Based on a 1940 short story by William Faulkner adapted for the screen by Horton Foote, Tomorrow is grounded in the aesthetics of 1950s low budget social issue films such as Stanley Kramer’s The Defiant Ones (1958) or Sidney Lumet’s 12 Angry Men (1957) bu, remarkably for and American film, it also suggests Carl T. Dreyer sombre portraits of fundamentalist religious faith, in particular Day Of Wrath (1948)

Released the same year as his breakout film The Godfather, Robert Duvall here plays Stonewall Jackson Fentry, a taciturn Mississippi cotton farmer who marries a backwoods woman, Sarah (Olga Bellin), who turns up in an advanced state of pregnancy on his doorstep, on the run from her abusive husband. Sarah dies in childbirth and Fentry raises the child, (Buck), as his own, until some five years later when the husband’s redneck family claims him. The boy grows up a wrong 'un and is in his early twenties when he is shot dead by a Mr Bookwright who catches Buck in the act of running off with his daughter. The film opens with a strikingly stylized depiction of the shooting then cuts to Bookwright’s trial, on the jury of which Fentry happens to be. The film then scrolls back twenty years to tell Fentry’s story with the help of intermittent narration.
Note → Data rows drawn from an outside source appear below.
Simulation summary

Compound, System, Functional, Remark, ⁶⁷Zn quadrupole coupling C_Q (eQV_zz/h) [MHz]
low-density a-InGaZnO4 (ρ = 5.53 g/cm³), "Zn atom (bonded to 4 O; 3.43 Å from the defect) at an O vacancy holding two H (charge 0; as two H on metals; the missing O was bonded to 1 In, 1 Ga and 1 Zn; nearest metals Zn at 2.6 Å, In at 2.6 Å, Ga at 2.7 Å, Zn at 2.9 Å and Zn at 3.2 Å)", HSE06 on r2SCAN geometries, such values missed their lab check; a learned potential made the glass, -6.0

| crystal | case | theory | remark | result |
|---|---|---|---|---|
| Co segregating to the (21-31) twin boundary of hexagonal close-packed Ru | most favorable segregation site, 1 solute per 0.93 nm² | r²SCAN | - | shortest Co–Ru interatomic distance involving the solute 2.33 angstrom; Bader charge of the Co solute 0.16 e; local magnetic moment of the Co solute from Hirshfeld analysis 1.57 μ_B; V<sub>Voronoi</sub> of the Co solute 13.2 Å3 |
| single Au adatom on a pseudomorphic Au overlayer one atomic layer thick on W(110) | - | transition-state theory on PBEsol with r2SCAN+rVV10's prefactor | not checked against measurements; the added element's arrangement is assumed; the prefactor is assumed, and may be tenfold off | per-path rate constant for adatom exchange with a surface atom at 25 °C 0.00068 s⁻¹; per-path rate constant for adatom exchange with a surface atom at 100 °C 0.76 s⁻¹; per-path rate constant for adatom exchange with a surface atom at 250 °C 2300 s⁻¹; per-path rate constant for adatom exchange with a surface atom at 400 °C 190000 s⁻¹ |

First-principles data

formula  case  functional  remark  result
CH₃CH₂OH(a) → CH₂CH₂OH(a) + H(a) on the Rh(111) surface with a preadsorbed chlorine density of 6.0 atoms/nm²  simulation cell of 1.01 nm² in the surface plane  rev-vdW-DF2  this method missed its lab check on clean surfaces' barriers; any barrier to entering the layer is left out  transition-state energy relative to the gas-phase reactant 0.00 eV
bare monoclinic HfO2(-111)  Si atom (in C4H12NSi; bonded to 2 H and N, and to O of the surface) of reacted SiH2(NHtBu)2 (split into C4H12NSi (on Hf and O) and C4H10N (on Hf)), coverage 0.76 per nm²  PBEsol ΔSCF on r2SCAN+rVV10 geometries  its lab check passed, but had no case like this; other products may be lower  Si 2p3/2 binding energy (referenced to the vacuum level of the adsorbate-free surface, calibrated to one measured line) 107.04 eV
bare W(110) slab  surface W atom (bonded to 10 W, and to 2 C of the adsorbate; 0.1 Å above the adsorbate-free surface's top heavy atom; one of 2 alike) beside the adsorbed product of the step RuCp2 → Ru(C5H5)* + C5H5*, 0.88 nm⁻² coverage  r2SCAN+rVV10  the product may have lower forms  shortest W–W bond length 2.72 angstrom; maximum W–W bond length 3.21 angstrom; shortest W–C_ads bond distance 2.14 angstrom; max. W-C bond length (substrate-adsorbate) 2.51 angstrom
wurtzite Al0.75Sc0.25N with Si on 8.33% of the cation sites and C on 8.33% of the anion sites  stress-free, one quasi-random Al32Sc12Si4C4N44 cell, single domain  r2SCAN+rVV10  -  frozen-ion piezoelectric stress coefficient e33 -0.49 C/m²; e33, ionic part 2.91 C/m²; frozen-ion elastic constant C33 395 GPa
Calculated properties

formula	space group	case	theory	remark	substitution energy [eV]
Ga4Te2SeS	P3m1	Si substituting for Ga (site 4 of 4), 1 in 16	LDA	doubtful: it includes the strain energy of another functional's geometry	1.28
hexagonal MoTaS₄	P-6m2	Re_Mo, substituted fraction x = 1/4	PBE+D3(BJ)	-	1.27
rhombohedral ZrHfAl₄C₅	R3m	B_C (site 4 of 5), substituted fraction x = 1/15	rev-vdW-DF2	doubtful: it includes the strain energy of another functional's geometry	2.12
SnGe2Si2	Cm	As substituting for Si (site 3 of 4), 1 in 12	LDA	doubtful	0.12
rhombohedral Al₃CuHf₂	R-3m	Si_Al, substituted fraction x = 1/12	PET-MAD-S 1.6 (machine-learned potential)	-	-0.03
rhombohedral ordered Hf₀.₅Zr₀.₅C	R-3m	P_C, substituted fraction x = 1/14	LDA	doubtful: it includes the strain energy of another functional's geometry	0.18
hexagonal MoSeTe	P-6m2	Bi_Se, substituted fraction x = 1/8	PBE	doubtful: it includes the strain energy of another functional's geometry	1.93
tetragonal ordered Hf₀.₅Zr₀.₂₅Ti₀.₂₅O₂	I-42m	La_Zr, substituted fraction x = 1/4	PET-OMAD-S (machine-learned potential)	-	4.77
hexagonal WMg₂B₆	P6/mmm	Pb_Mg, substituted fraction x = 1/8	PBEsol	-	3.75
trigonal ordered Cd₀.₅Zn₀.₅O	P3m1	Fe_Zn, biaxially strained by -0.75% in the ordered crystal's own (0001) plane, 1 out of 9	PBEsol	doubtful	0.79
Sn2GeSTe2	P3m1	Bi substituting for Ge, 1 in 4	PET-OMAD-S (machine-learned potential)	-	-0.08
HgZnC2O6	R-3	Bi substituting for Hg, 1 in 4	SevenNet-0 (machine-learned potential)	-	-2.18
Rb4Pd3Ni3S8	C2	Cr substituting for Ni (site 3 of 3), 1 in 6	PBEsol	doubtful: it includes the strain energy of another functional's geometry	0.00
MoNbTe4	P-6m2	W substituting for Mo, 1 in 4	MACE-MPA-0 (machine-learned potential)	doubtful: it includes the strain energy of another functional's geometry	0.68
trigonal silicon carbide	P3m1	B_C (site 5 of 5), substituted fraction x = 1/20	PBE	-	2.03
Ti2GeSi3	C2221	As substituting for Ge, 1 in 4	PBE	doubtful: it includes the strain energy of another functional's geometry	-0.28
monoclinic Ga₂InAs₃	P2₁	Si_Ga (site 1 of 2), substituted fraction x = 1/8	PBE+D3	doubtful: it includes the strain energy of another functional's geometry	1.08
rock-salt AgCl	Fm-3m	Pb substituting for Ag, 1 in 16	PBEsol	doubtful: it includes the strain energy of another functional's geometry	-0.03
cubic sodium oxide	Fm-3m	Li_Na, substituted fraction x = 1/32	PBE+D3(BJ)	-	-0.45
Mo6IrPt	Pm-3	Ag substituting for Pt, 1 in 4	MACE-MPA-0 (machine-learned potential)	-	2.16
anatase-type tin dioxide	I4₁/amd	Bi_Sn, substituted fraction x = 1/10	LDA	-	2.71
Ag	Fm-3m	Fe substituting for Ag, 1 in 27	PET-OMat-S (machine-learned potential)	-	1.31
cubic hafnium(IV) nitride	-	Ge_N, substituted fraction x = 1/16	PBEsol	-	7.07
orthorhombic ReMo₂TaS₈	Pmm2	Br_S (next to 1 Mo and 2 Ta), substituted fraction x = 1/16	rev-vdW-DF2	-	0.19
In2GaP3	P3m1	Ge substituting for In (site 2 of 2), 1 in 8	PW91	doubtful: it includes the strain energy of another functional's geometry	0.97
trigonal Ta₂ZrC₃	P-3m1	vanadium dopant on a Zr site, substituted fraction x = 1/4	SevenNet-0 (machine-learned potential)	-	1.87
Hf4TiC2N3	Cm	Bi substituting for Hf (site 2 of 4), 1 in 12	PBE	doubtful: it includes the strain energy of another functional's geometry	8.83
orthorhombic ZnMg₂S₃	Immm	Cu_Zn, substituted fraction x = 1/5	MACE-MPA-0 (machine-learned potential)	-	1.30
cubic calcium hydride fluoride	F-43m	Ba_Ca, substituted fraction x = 1/8	SevenNet-l3i5+D3(BJ) (machine-learned potential)	-	0.58
trigonal MoNbS₃Se	P3m1	Br_S (site 2 of 3), substituted fraction x = 1/12	PBE+D3(BJ)	-	0.51
triclinic TeSe₅	P1	Bi_Se (site 1 of 5), substituted fraction x = 1/25	PET-OMAD-S (machine-learned potential)	-	-0.14
monoclinic Al₃PAs₂	Cm	Mg_Al (site 2 of 6), substituted fraction x = 1/18	PET-OMat-S (machine-learned potential)	-	0.53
Computed values

Compound	Space group	System	lab value	Functional	Remark	Result
ZrHf2Se4Te2	C2/m	Sb at the Se position (Sb_Se) (next to 2 Hf and 1 Zr), Sb doping level: 25%	-	PBE+D3(BJ)	-	density of states within about 0.4 eV of the Fermi level 0.366 states/eV per atom
W2Ta2CN3	Cmm2	neutral N-site vacancy (V_N) (next to 4 Ta and 2 W), 32-atom simulation cell, with respect to the elemental phases	-	LDA	-	defect formation energy 4.3 eV
MnLi2O2	P-3m1	-	-	revPBE	-	calculated widest gap near the Fermi level 1.123 eV; calculated gap between filled and empty levels 1.123 eV
Bi2Se2S	Pnma	-	-	PET-OMat-S (machine-learned potential)	-	volume 30 Å³/atom
CrPSe4	C2/m	free-standing 2D crystal, number of layers: 1	-	LDA	-	largest spin moment on one atom 3.050 μB
PdRbCsCl6	F-43m	-	-	PET-OMAD-S+D3(BJ) (machine-learned potential)	-	volume 26 Å³/atom
CuBaO2	Cmcm	(0 0 1) slab, 6.0 Å slab	-	PBEsol	-	work function 3.1 eV
YIn3O6	Pm	-	-	r2SCAN	-	mean distance from Y to its 6 nearest neighbours 2.325 Å; mean distance from In to its 6 nearest neighbours 2.238 Å
AlSe	C2/m	sheet, 1 layer	-	r2SCAN+D3(BJ)	-	hole mass (harmonic mean over directions) 0.754 m_e
In3Ag2	P-3m1	(0001) slab, 17.5 Å slab	-	r2SCAN+D4	doubtful: it includes the strain energy of another functional's geometry	surface energy 0.6 J/m2
InAs	I-4m2	-	InAs (F-43m): volume = 27.79 Å³/atom (diffraction)	PBE	-	volume 23 Å³/atom
MoNbTe4	P-6m2	neutral Te-site vacancy (V_Te) (next to 3 Nb), simulation box of 24 atoms	-	optB88-vdW	-	density of states within about 0.4 eV of the Fermi level 0.312 states/eV per atom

compound  theory  specific interface energy γ<sub>i</sub> [J/m²]
Er3Si5 on InGaAs2(110)  r²SCAN  0.15
Ru–InAlAs<sub>2</sub>(110) interface  r²SCAN  1.10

Computed values

Task: estimate the PBEsol on HSE06 geometries result for a N_O center in rutile SnO2 (P4_2/mnm, tetragonal) (charge +1, spin 1, about Cs symmetry, nucleus: Sn with 5 O at 2.00 to 2.07 Å and 1 N at 2.16 Å, 2.16 Å from the atom with the most spin) (remark: this charge is never the stable one; the isotropic part lacks core polarization).
Answer: isotropic ¹¹⁹Sn hyperfine coupling constant A_iso 206 MHz and anisotropic part (A∥ − a)/2 of the ¹¹⁹Sn hyperfine interaction 2.00 MHz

Computed values

Crystal; Space group; Theory; Result
Ta6TiSiC4; P-6m2; MACE-MPA-0 (machine-learned potential); elastic constant C44 92.45 GPa
Na2LiClBr2; P3m1, #156; PBE; atomic volume 23.8 Å^3/atom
Computed values

ZnRh₂Ta in Fm3̄m, cubic by DFT-r2SCAN -> cell volume per atom 14.6 Å^3/atom
SrS in P6₃/mmc, hexagonal by DFT-PBEsol -> lowest zone-center optical phonon frequency (negative if imaginary) 78.83 cm^-1, mean phonon thermal conductivity κ_ph at a temperature of 300 K 7.346 W/(m K), in-plane (⊥ c) lattice thermal conductivity at 300 K 7.400 W/(m K), c-axis phonon thermal conductivity κ_ph at T = 300 K 7.238 W/(m K), κ_l,avg (300 K, no isotope scattering) 7.387 W/(m K)
InAg₄Au in P3m1, trigonal by r2SCAN+SOC -> calculated energy band gap 0.00 eV
MoRb₂F₄Br₂ in I4/mmm, tetragonal by DFT-r2SCAN -> theoretical density 3.893 g/cc, average nearest-neighbour interatomic distance 2.394 Å, a-axis lattice constant 6.909 Å, average distance from the F site to its first coordination shell 1.935 Å
Cd₂Si₂P₃As in C2, monoclinic by DFT (LDA) -> ΔH_f -0.18 eV per atom
SrBa₂As₂ in P3̄m1, trigonal by PBEsol+D3(BJ) -> average electron effective mass 0.36 m0
NbHf₃C₂N₂ in P6̄m2, hexagonal by DFT (LDA) -> N(E) within ~0.2 eV of E_F 0.244 states/eV per atom
Ca₄AsP₁₁ in P1, triclinic, (100) biaxial strain, ε = -1% by DFT-r2SCAN -> static dielectric constant ε_0 17.3
L12 CoNi₃ in Pm3̄m, cubic by HISS -> lowest zone-center optical phonon frequency (negative if imaginary) 220.2 cm^-1
Al₂GaN₃ in Imm2, orthorhombic by r2SCAN+rVV10 -> ΔH_f -1.34 eV per atom
CdCa₂AsSb in Cmc2₁, orthorhombic by DFT-r2SCAN -> calculated energy band gap 1.12 eV
Ca₂SbI in R3̄m, rhombohedral by revTPSS -> calculated E_g^dir 1.599 eV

Director Joseph Anthony was mainly known as a successful theatre director whilst Foote’s script was originally a stage play and a theatrical perspective is evident in the film's lean staging. Nevertheless a good deal of attention has been paid to making the film look authentic.  It was filmed in Tupelo, Mississippi and surrounding areas (standing in for Faulkner’s fictional Yoknapatawpha County), with Anthony and cinematographer Alan Green being influenced by Walker Evans’s famous black and white photographs of rural poverty in the South during the Depression and using locals for the majority of the roles. Dramatically, however, the film is stripped down to its essentials, making it largely a two-hander.

Centre-stage is Duvall's Fentry, a reticent but gentle man eking out a living by caretaking a sawmill over winter. When the woman appears in his lonely life he strongly bonds to her as a fellow outcast. Duvall and Bellin had played the parts in a small stage production of Foote’s play in 1968 and the interplay between the two is faultless with Anthony never pushing for effect but staying true to the couple’s unquestioning acceptance of their lot in life, and, as the closing narration states and the title alludes to, their willingness to endure for life itself.

FYI: Tomorrow was the second time that Duvall appeared in a Foote script, playing Boo Radley in 1962’s To Kill a Mockingbird.  Their third collaboration, 1983’s Tender Mercies, earned them both Oscars.